Before you sign, a targeted Commercial Lease Review can highlight risky clauses and propose practical amendments that protect your operations.
Stay On Top Of Compliance During The Lease
- Cash Flow Calendar: Diarise rent, outgoings, insurance and any turnover rent reporting dates.
- Respond Promptly To Notices: Even if you dispute a claim, acknowledge the notice and set out your position.
- Keep Insurance Current: Many leases treat lapsed insurance as a serious breach.
- Maintain The Premises: Follow repair and maintenance obligations to avoid default notices.
- Communicate Early: If cash flow is tight, approach the landlord with a plan before arrears build up.
Essential Documents That Help Prevent Lockouts
- Heads Of Agreement: Records key deal terms (rent, incentives, works) so your lease drafts stay aligned.
- Fit‑Out And Landlord Works Scope: Avoids disputes about who must do what-and when.
- Deed Of Variation: Used to formalise rent relief, trading hour changes or temporary arrangements.
- Payment Plan Deed: Sets clear milestones and consequences if the landlord agrees to catch‑up payments.
- Deed Of Surrender: If you decide to exit early by agreement, a formal Lease Surrender Agreement can cap liability and set a clean handover.
Alternatives To Lockouts: Payment Plans And Exit Options
Most landlords prefer a paying tenant to an empty premises. If cash flow is temporary or business conditions shift, there are practical alternatives to a stand‑off.
Short‑Term Fix: Vary The Lease
Ask for a temporary rent reduction, deferral, or switch to percentage rent for a defined period. Document it in a Deed of Variation with start/end dates, review points and a clear path back to standard rent.
Catch‑Up Plan: Stage Payments
Propose a realistic arrears schedule with weekly or monthly instalments. A Payment Plan Deed should deal with default triggers, interest (if any), and what happens if trade conditions worsen again.
Restructure: Assign Or Sublease
If the location no longer suits, consider an assignment to a new operator (with landlord consent) or a compliant sublease. This can preserve value and avoid a costly default, provided the lease permits it and the process is followed carefully.
Exit Cleanly: Surrender The Lease
When staying is not viable, a negotiated surrender can limit exposure and avoid a contested lockout. A well‑drafted surrender sets the handover date, make‑good position and any settlement sum, so both sides can move on.
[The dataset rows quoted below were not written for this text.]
Within ML-r2SCAN with hybrid band edges, a-Be0.6Zr0.4Se1.4 in contact with 4H-SiC (remark: a learned potential made the glass; this method failed a lab check) is found to have an electron barrier of 0.31 eV.

Within ML-r2SCAN with hybrid band edges, amorphous Al2Be2O5 on 4H-SiC (remark: a learned potential made the glass; this method failed a lab check) is found to have an electron barrier of 1.42 eV.

Within ML-r2SCAN with hybrid band edges, a-CaSnO3 in contact with InP (remark: a learned potential made the glass; this method failed a lab check) is found to have an electron barrier of 0.60 eV.

amorphous Zr0.8Lu0.2O1.9 on GaN was studied in ML-r2SCAN with hybrid band edges (remark: a learned potential made the glass; this method failed a lab check), where its electron barrier equals 1.38 eV.

Within ML-r2SCAN with hybrid band edges, a-La0.6B0.4O1.5 in contact with GaN (remark: a learned potential made the glass; this method failed a lab check) is found to have an electron barrier of 2.39 eV.

Within ML-r2SCAN with hybrid band edges, a-Hf0.9Cd0.1O1.63N0.18 in contact with GaN (remark: a learned potential made the glass; this method failed a lab check) is found to have an electron barrier of 1.37 eV.

a-Ta0.8Ba0.2O1.6N0.4 in contact with 4H-SiC was studied in ML-r2SCAN with hybrid band edges (remark: a learned potential made the glass; this method failed a lab check), where its electron barrier equals -0.02 eV.

a-Dy0.6Mg0.4O1.3 in contact with 4H-SiC was studied in ML-r2SCAN with hybrid band edges (remark: a learned potential made the glass; this method failed a lab check; 4f levels left out), where its electron barrier equals -0.09 eV.

Within ML-r2SCAN with hybrid band edges, a-Sn0.5Si0.5O1.45N0.36 in contact with GaN (remark: a learned potential made the glass; this method failed a lab check) is found to have an electron barrier of 0.64 eV.

a-LaO1.09N0.27 in contact with monolayer MoS2 was studied in ML-r2SCAN with hybrid band edges (remark: a learned potential made the glass; this method failed a lab check), where its electron barrier equals 2.57 eV.

Within ML-r2SCAN with hybrid band edges, amorphous Dy0.5Ti0.5O0.91N0.23 on monolayer WSe2 (remark: a learned potential made the glass; this method failed a lab check; 4f levels left out) is found to have an electron barrier of 1.74 eV.

a-Ba0.6Tm0.4O1.2 in contact with monolayer WSe2 was studied in ML-r2SCAN with hybrid band edges (remark: a learned potential made the glass; this method failed a lab check; 4f levels left out), where its electron barrier equals 2.69 eV.

a-YNbO4 in contact with 4H-SiC was studied in ML-r2SCAN with hybrid band edges (remark: a learned potential made the glass; this method failed a lab check), where its electron barrier equals -0.27 eV.

a-B0.6P0.4O1.9 in contact with 4H-SiC was studied in ML-r2SCAN with hybrid band edges (remark: a learned potential made the glass; this method failed a lab check), where its electron barrier equals 4.42 eV.

Within ML-r2SCAN with hybrid band edges, a-Y0.8Mg0.2O1.4 in contact with monolayer MoS2 (remark: a learned potential made the glass; this method failed a lab check) is found to have an electron barrier of 3.44 eV.

a-Dy2O3 in contact with GaSb was studied in ML-r2SCAN with hybrid band edges (remark: a learned potential made the glass; this method failed a lab check; 4f levels left out), where its electron barrier equals 1.92 eV.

If you’re weighing up your options, this overview of legal ways to break a lease is a useful starting point. For more complex exits or disputes, our team can also help with practical commercial lease exit strategies so you minimise risk while protecting your brand and customers.
Key Takeaways
- A landlord lockout (re‑entry) is only lawful if your lease and state retail/commercial leasing laws are followed-surprise lockouts without proper notice are risky for landlords.
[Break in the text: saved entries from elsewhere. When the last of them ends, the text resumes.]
A fitted model's guesses.

formula	space group	system	method	remark	result
PdBi2/1L antimonene	-	-	ML-r2SCAN+rVV10	-	unrelaxed work of separation 0.3 J/m²
Li4Mn2O10Si3	C2/c	-	ML-HSE06	-	predicted band gap 4.4 eV
GaAs(001) covered by La2Ni3	-	-	ML-r2SCAN with HSE06 band edges	this method failed a lab check	electron barrier 0.3 eV
3C-SiC channel with an a-BaO dielectric	-	-	ML-r2SCAN with hybrid band edges	a learned potential made the glass; this method failed a lab check	electron barrier 1.4 eV
NaLiSrS2	P3m1	(0001) surface	ML-r2SCAN+rVV10	-	surface energy 0.5 J/m2
CdTe(110) covered by Zr	-	-	ML-r²SCAN	-	interface energy -0.1 J/m²
Ni3Se2Si(150) surface	Immm	-	ML-r²SCAN	-	surface energy 0.5 J/m2
ordered LiSn0.5Si0.5Se2	Cm	-	ML-r²SCAN	-	hole mass 0.6 m_e
ordered InSb0.125As0.875	Pm-3m	-	ML-PBEsol	-	phonon-limited resistivity at 300 K 28 μΩ cm
barium indium uranium sulfide (Ba2InUS6)	P2_1/c	-	ML-r2SCAN, with PBEsol+U's ε∞	-	static permittivity 20
LaSn3 on GaAs(110)	-	-	ML-r²SCAN	-	interface energy 0.2 J/m²
AsSi(0001) surface	P-3m1	-	an ML model of the study of adsorption in HSE06+D4 (starting from r2SCAN+rVV10's structures)	-	adsorption energy of CO by HSE06+D4 0.0 eV
hexagonal Zr(0001) grown on 6H SiC(0001)B	-	-	ML-r2SCAN+rVV10	this method failed a lab check	work of separation 5.7 J/m²
CrB-type BTa(041) surface	-	-	ML-r²SCAN	-	work function 4.5 eV
Sc-Ru-Sr compound Sc4RuSr	P4/mmm	-	ML-r²SCAN	-	predicted band gap 0.0 eV
antifluorite Be2C(111) grown on rhombohedral BaSnF6(11-20)	-	-	ML-r2SCAN+rVV10	this method failed a lab check	work of separation 0.7 J/m²
hexagonal Hf2S(0001)/monoclinic In2Ge2O7(010) contact	-	-	ML-r2SCAN+rVV10 with HSE06 band edges	this method failed a lab check	electron barrier -0.2 eV
Ba16F31HI4Mo2O5	P-1	-	ML-r²SCAN	-	mean electron mass 25 m_e
Se-S-Ge-Ga glass (26 at.% S, 11 at.% Ge and 9 at.% Ga, balance Se)	-	-	an ML model of a learned potential	-	density 3.6 g/cm³
terbium metaborate (TbB3O6)	Ibam	Zn replacing B, growth conditions most conducive to defect formation	ML-r2SCAN with HSE06 band edges	further charges may be stable	formation energy with Fermi level in mid gap 0.3 eV
As7Be8Cu4O32P	P-1	300 K	ML-r²SCAN	-	isotopically pure lattice thermal conductivity 5 W/(m K)
Cs4Ge5O12	R-3m	-	ML-r2SCAN+rVV10	-	bulk modulus 64 GPa
nickel copper germanide (Ni3CuGe)	Cmcm	Cu–Ni antisite pair, charge: 0	ML-r²SCAN	-	energy to exchange two nearby atoms 0.0 eV
La21B6Bi2	Fm-3m	(111) surface	ML-RPBE	-	adsorption energy of H by RPBE -0.8 eV
orthorhombic Si2N2O(110) on a zinc-blende AlSb(111)B substrate	-	-	ML-r2SCAN+rVV10 with HSE06 band edges	-	valence offset (film less substrate) -2.4 eV
CeOTe2V	C2/m	-	ML-r²SCAN	-	energy of formation -1.9 eV/atom
aluminum ruthenium oxide (Al3RuO7)	Amm2	300 K	ML-r²SCAN	-	isotopically pure lattice thermal conductivity 13 W/(m K)
Ga2AsSb(001) covered by TaNi2Ga	-	-	ML-r²SCAN	-	interface energy 0.8 J/m²
Zr2Rh3In2	R-3m	neutral Zr vacancy, Zr-rich	ML-r²SCAN	-	defect formation energy 3.4 eV
Ta-V-Mo-Pt compound Ta2V3Mo4Pt9	Pm	-	ML-r²SCAN	-	predicted band gap 0.0 eV
beryllium zinc tin arsenide (BeZnSn2As4)	I-4	aluminum-on-beryllium substitution (Al_Be)	ML-HSE06	further charges may be stable	transition level above valence band (+1/0) 1.1 eV
cesium molybdenum oxide (Cs2Mo2O7)	P-1	-	ML-r²SCAN	-	hole mass 22 m_e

- Most leases require a clear notice and a remedy period before re‑entry. Retail leases have extra protections, such as those in the Retail Leases Act NSW.
- If you’re locked out, act fast: review your lease and notices, contact the landlord in writing, document losses, and consider urgent legal steps to restore access.
- Prevention is best-negotiate protective clauses, keep on top of rent and obligations, and formalise rent relief or variations in writing to reduce default risk.
- There are practical alternatives to lockouts, including payment plans, variations, assignment or a negotiated surrender documented in a Deed of Surrender.
- If you need tailored guidance-whether it’s a Commercial Lease Review or urgent strategy from a Commercial Lease Lawyer-getting advice early can preserve your trading and leverage.